The trend for ever-larger jury verdicts and out-of-court settlements is driven in large part by novel plaintiff attorney courtroom techniques. Among these is the practice of anchoring. This entails plaintiff attorneys planting the notion of a large settlement, far in excess of what a reasonable person would consider appropriate, in the minds of jurors. Jurors, and prospective jurors in voir dire, repeatedly hear from the plaintiff attorney a large dollar amount such that the amount becomes anchored in their minds. Research has shown that anchors do work, and drive large awards.

Some may dismiss social inflation as a problem for insurance companies and other corporations with deep pockets. They have large balance sheets and victims deserve compensation. But the effects of social inflation are not restricted to corporate defendants and their insurers. The effects flow to individual customers and policyholders, leading to higher insurance premiums and other consumer costs.

In cases involving local municipalities and public entities that are largely self-insured, social inflation drains money directly from taxpayer-funded city, county and state general funds. This behavior, forcing disproportionately large payouts for damages, drives businesses to avoid risks, limiting opportunities for growth and innovation.

Unfortunately, focus on social inflation is generally limited to the affected stakeholders, despite its far-reaching impact. Insurance companies and their corporate clients should partner with local governments and tort reform organizations to step up their advocacy efforts to improve public understanding of social inflation. Defense attorneys need to insist upon legal recourse for excessive payouts.

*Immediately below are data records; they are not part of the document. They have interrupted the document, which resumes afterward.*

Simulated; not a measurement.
{"formula": "PtS", "space_group": "P4_2/mmc", "property": "relaxed structure and ground state", "method": {"name": "r²SCAN", "program": "ABINIT 10.8.3", "in_general": "The crystal is relaxed with density functional theory in ABINIT, a plane-wave PAW code, using r²SCAN, a meta-GGA functional, with spin. DFT starts from a learned potential's guess (PET-MAD or PET-OMat) where that lies near the starting structure, and from the starting structure too where the guess goes far. A few collinear magnetic orders are tried wherever a moment survives, and the relaxation keeps the starting symmetry unless such an order lowers it. All this is at 0 K, for perfectly ordered crystals, without zero-point energy, spin–orbit coupling, a Hubbard U or long-range dispersion forces. ABINIT's PAW files are the JTH set, which was made with PBE."}, "values": {"volume_Å3_per_atom": 18.78, "density_g_per_cm3": 10.04, "formation_energy_eV_per_atom": -0.518, "band_gap_eV": 0.62, "least_direct_gap_eV": 0.62, "magnetic_order": "none"}, "structure": {"cell": {"a": 3.503, "c": 6.121}, "sites": [["Pt", "2c", 0, 0.5, 0], ["S", "2e", 0, 0, 0.25]], "relaxed_in": "r²SCAN", "starting_structure": "a measured one from the Crystallography Open Database", "before_relaxation": {"space_group": "P4_2/mmc", "cell": {"a": 3.47, "c": 6.1}, "sites": [["Pt", "2c", 0, 0.5, 0], ["S", "2e", 0, 0, 0.25]]}}, "measured": ["Measured at an unlisted temperature: a = 3.470 Å and c = 6.100 Å (Bannister, Mineralogical Magazine and Journal of the Mineralogical Society, 1932; COD 1011334). Cells that old were often given in kX units, and so may be 0.2% too short. The relaxed volume is 2.3% larger."], "notes_on_the_results": {"notes": ["Relaxed PtS: space group P4_2/mmc, 4 atoms in the primitive cell, 18.78 Å³ per atom, 10.04 g/cm³", "Neighbours: Pt has 4 S at 2.33 Å [PtS₄ square, angles 82 to 98°]. S has 4 Pt at 2.33 Å. The shortest Pt–Pt distance is 3.50 Å.", "Formation energy: −0.518 eV per atom, from fcc Pt (space group Fm-3m) and orthorhombic S₈ (space group Fddd).", "Magnetism: no moments survive from a start with parallel spins.", "Band gap (r²SCAN): 0.62 eV, direct, at M."]}, "run_times": {"this_calculation": ["ABINIT, r²SCAN single point, 3 runs (4 atoms): from 46 s (294 k-points) to 55 s (64 k-points, spin-polarised, light settings) on 16 vCPUs (AMD EPYC), summing to 2.5 min.", "The learned potential PET-OMat, finite-difference Hessian to precondition DFT's relaxation (4 atoms): 10 s on 4 vCPUs (AMD EPYC).", "ABINIT, r²SCAN relaxation (4 atoms, 128 k-points, 2 steps): 59 s on 16 vCPUs (AMD EPYC).", "ABINIT, r²SCAN single point with band energies (4 atoms, 294 k-points, bands at 165 k-points): 79 s on 16 vCPUs (AMD EPYC).", "Together these used 77 vCPU-minutes."]}}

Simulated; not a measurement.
{"material": "amorphous Y₀.₈Nb₀.₂O₁.₇ on GaN", "family": "amorphous insulators on GaN and silicon carbide", "design": {"channel": "GaN", "host": "Y", "guest": "Nb", "share": 0.2, "nitrogen": 0}, "what": "one periodic stack of amorphous Y₀.₈Nb₀.₂O₁.₇ and GaN(0001), with two interfaces", "formula": "Ga120Nb8Y32H18N120O77", "method": "Quenched from the melt with the learned potential PET-MAD, and partly relaxed in r²SCAN with the channel's inner planes held. The barriers use this stack's line-up, HSE06 edges for the channel, and dielectric-dependent PBE0 edges for the vibrating glass. The channel is two mirrored halves, whose backs are capped with hydrogen and face each other across a gap.", "check_against_measurements": {"summary": "Barriers for holes were compared with 18 photoemission values from three groups, mostly of simple oxides on GaN. A change of insulator within one group's values was 0.63 eV off, against 1.03 eV for predicting no change, but among the metal oxides alone it was hardly better than predicting no change. Barriers for electrons failed the same check (1.6 eV off, no better than no change), and oxynitrides, the interface's own dipole and the other properties are unchecked.", "properties": {"barrier for holes": {"bar": "missed, with an error in a change of 0.63 eV, where 0.5 was allowed and predicting no change gives 1.03", "least_change_taken_as_resolved": "0.65 eV"}}, "failed": {"barrier for electrons": "an error in a change of 1.63 eV, against a bar of 0.50 and 1.60 for predicting no change"}}, "known_limit": "Against 12 measured cases on GaN and SiC, ten of this method's conduction edges were within about 0.8 eV, as often high as low. MgO's was about 3 eV too low, and that of an oxide of Al and Ti 1.5 eV too high. So a change in the barrier for electrons between insulators was no better than predicting none.", "caveats": ["By our own rule, a cell is partly crystallised if its cations' strongest Bragg peak is over half a perfect crystal's. Glassy ones have 0.15 to 0.4 of it, and some lie between.", "The hybrid's gaps of these glasses can miss those of real films by about 2 eV either way. Silica's is 9.9 eV against a measured 8.9 (Afanas'ev and Stesmans, 2000), and MgO's barriers on GaN are 2.3 eV for holes and 0.1 for electrons, against a measured 1.2 and 2.8 (Supardan and colleagues, 2019)."], "quench_ps": 13.8, "partly_crystallised": false, "strongest_bragg_peak_of_the_cations": 0.358, "barriers_ev": {"electrons": 1.42, "holes": 1.029}, "r2scan_gap_at_one_k_point_ev": 2.311, "largest_force_left_ev_angstrom": 0.067, "structure_from_learned_potential": {"lattice_angstrom": 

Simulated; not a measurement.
{"formula": "Hf3TiBi4", "space_group": "Pmmn", "property": "electric field gradients and quadrupole couplings", "method": {"name": "r²SCAN+rVV10", "program": "dft", "known_error": "In our tests on 74 crystals, 83 quadrupole couplings of various elements lay typically 10% from the measured ones, and within 25% four times in five, though small ones can be far off."}, "notes": ["The gradients are for atoms at rest. Vzz is the tensor's principal value of largest size. A coupling is the size of eQVzz/h, for the isotope's tabulated quadrupole moment Q (Stone, IAEA, INDC(NDS)-0833, 2021, and for Bi arXiv:2503.19488). A site's number counts its element's sites in the structure's order. The gradients are calculated with harder PAW data than usual, which can change the gradients at elements other than Bi by about a tenth.", "Spin–orbit coupling is left out, which can move the gradients at and beside Hf and Bi. In our tests it moved some heavy elements' by next to nothing, and Bi's in Bi₂Se₃ by over half."], "caution": "Some of these results are doubtful; see the notes after them.", "values": {"sites": {"Hf1": {"Vzz_1e21_V_per_m2": 16.1, "asymmetry": 0.16, "isotope": "177Hf", "quadrupole_coupling_size_MHz": 1315, "highest_NQR_line_MHz": 281}, "Hf2": {"Vzz_1e21_V_per_m2": 14.4, "asymmetry": 0.03, "isotope": "177Hf", "quadrupole_coupling_size_MHz": 1177, "highest_NQR_line_MHz": 252}, "Ti": {"Vzz_1e21_V_per_m2": 2.88, "asymmetry": 0.38, "isotope": "49Ti", "quadrupole_coupling_size_MHz": 17.2, "highest_NQR_line_MHz": 3.63}, "Bi1": {"Vzz_1e21_V_per_m2": 25.6, "asymmetry": 0.48, "Vzz_axis": "along a", "isotope": "209Bi", "quadrupole_coupling_size_MHz": 261, "highest_NQR_line_MHz": 42.8}, "Bi2": {"Vzz_1e21_V_per_m2": 9.97, "asymmetry": 0.14, "Vzz_axis": "along c (towards a neighbouring Ti)", "isotope": "209Bi", "quadrupole_coupling_size_MHz": 102, "highest_NQR_line_MHz": 16.9}, "Bi3": {"Vzz_1e21_V_per_m2": -7.56, "asymmetry": 0.68, "Vzz_axis": "along a", "isotope": "209Bi", "quadrupole_coupling_size_MHz": 77.1, "highest_NQR_line_MHz": 12.4}}}, "structure": {"origin_choice": 2, "cell": {"a": 5.267, "b": 10.488, "c": 7.526}, "sites": [["Hf", "2a", 0.25, 0.25, 0.1142], ["Hf", "4e", 0.25, 0.5019, 0.8885], ["Ti", "2b", 0.25, 0.75, 0.0996], ["Bi", "2a", 0.25, 0.25, 0.7062], ["Bi", "2b", 0.25, 0.75, 0.6959], ["Bi", "4e", 0.25, 0.5088, 0.2993]], "relaxed_in": "r²SCAN+rVV10", "starting_structure": "a calculated one from the Alexandria database"}, "ground_state": {"method": "r²SCAN+rVV10", "program": "dft", "energy_above_hull_meV_per_atom": 48, "magnetic_order": "none"}, "notes_on_the_results": {"notes": ["At Bi2, a coarser mesh of k-points changes the gradient by 7%.", "At Bi3, a coarser mesh of k-points changes the gradient by 10%.", "By Löwdin's projections, Bi1's p orbital along the axis of Vzz holds 1.09 electrons, and the two across it 1.17 each on average; Bi2's p orbital along the axis of Vzz holds 1.16 electrons, and the two across it 1.17 each on average; Bi3's p orbital along the axis of Vzz holds 1.15 electrons, and the two across it 1.15 each on average. These counts move charge from anions to cations, so they compare only between sites with like neighbours, and to about 0.03 electron. In our tests an imbalance of under 0.2 electron followed the gradient poorly.", "At Hf1, Hf2 and Ti, a coarser mesh of k-points may change the gradient by up to a quarter, or by 0.04 × 10²¹ V/m² where it is small."]}, "run_times": {"this_property": ["r²SCAN+rVV10 single point with electric field gradients, 2 runs (16 atoms, 800 eV cutoff): 2.2 min (490 k-points) and 2.4 min (210 k-points) on 16 vCPUs (Intel Xeon).", "r²SCAN+rVV10 single point (16 atoms, 210 k-points): 52 s on 16 vCPUs (Intel Xeon).", "Together these used 87 vCPU-minutes."]}}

On the policy level, lawmakers can take steps to limit anchoring so that juries decide awards related to actual damages rather than an artificially inflated amount suggested by plaintiff attorneys. What is more, lawmakers can restrict the scope and scale of risk a company is exposed to by enacting laws that take aim at limiting the number and magnitude of meritless litigation.

As Americans continue to struggle with the burden of inflation across markets, policymakers and insurance providers should recognize how social inflation can also ravage the economy, and engage in advocacy to curtail its growth.